WORK REQUEST >> Needed from the data below: every line from the one with "M 0.3 μB/atom" up to and including the one with "M 0.8 μB/atom", repeated exactly and with nothing else.

Saved data entries:
First-principles data

* VAlO3 (P63/mmc, #194), spins up-down-up-down: DFT (PBEsol) magnetization M 0.0 μB/atom
* RuPt4Ni3 (I4/mmm, #139): BEEF-vdW magnetization M 0.4 μB/atom
* Mn2ZrCSi (Cmcm), spins ferromagnetic: mTASK magnetization M 1.0 μB/atom
* Cr2Pt3Cu (P4/mmm): OFR2 magnetization M 0.3 μB/atom
* MnCo2Al (P4/mmm, #123): AM05+SOC magnetization M 1.0 μB/atom [measured: MnCo2Al (B2/L2_1): saturation moment per atom = 1 μB]
* Zn2VSe4 (I-4): OFR2 magnetization M 0.1 μB/atom
* Ru3Ge (Fm-3m, #225): r2SCAN meta-GGA magnetization M 0.8 μB/atom
* Ba2IrScO6 (P4/mmm, #123), P4/mmm order with 67% unlike pairs: r2SCAN meta-GGA magnetization M 0.2 μB/atom
* SnReS4 (C2/m), at 4 GPa: optB86b-vdW magnetization M 0.0 μB/atom
* Gd2Co2B3C (P1, #1), at 1.5 GPa: HSEsol magnetization M 2.0 μB/atom
* CoAg4Al3 (R3m), spins ferromagnetic: DFT (PBEsol) magnetization M 0.1 μB/atom
* VO (I-4m2, #119): r2SCAN meta-GGA magnetization M 0.0 μB/atom
* RbVBr3 (P63/mmc), +1.5% uniaxial strain along [1-100]: r2SCAN meta-GGA magnetization M 0.6 μB/atom
* Fe5Ge (P-3m1), +0.5% biaxial strain in the (11-20) plane: DFT (PBEsol) magnetization M 1.7 μB/atom
* HfCrRuAl (F-43m, #216), +2.4% biaxial strain in the (111) plane: r2SCAN+SOC magnetization M 0.7 μB/atom
* Fe3Sn2 (R-3m, #166), +1% uniaxial strain along [0001]: r2SCAN meta-GGA magnetization M 1.4 μB/atom [measured: unstrained Fe3Sn2 (R-3m): net moment = 1.18 μB/atom (roughly, at 5 K)]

ANSWER BELOW >>
* Cr2Pt3Cu (P4/mmm): OFR2 magnetization M 0.3 μB/atom
* MnCo2Al (P4/mmm, #123): AM05+SOC magnetization M 1.0 μB/atom [measured: MnCo2Al (B2/L2_1): saturation moment per atom = 1 μB]
* Zn2VSe4 (I-4): OFR2 magnetization M 0.1 μB/atom
* Ru3Ge (Fm-3m, #225): r2SCAN meta-GGA magnetization M 0.8 μB/atom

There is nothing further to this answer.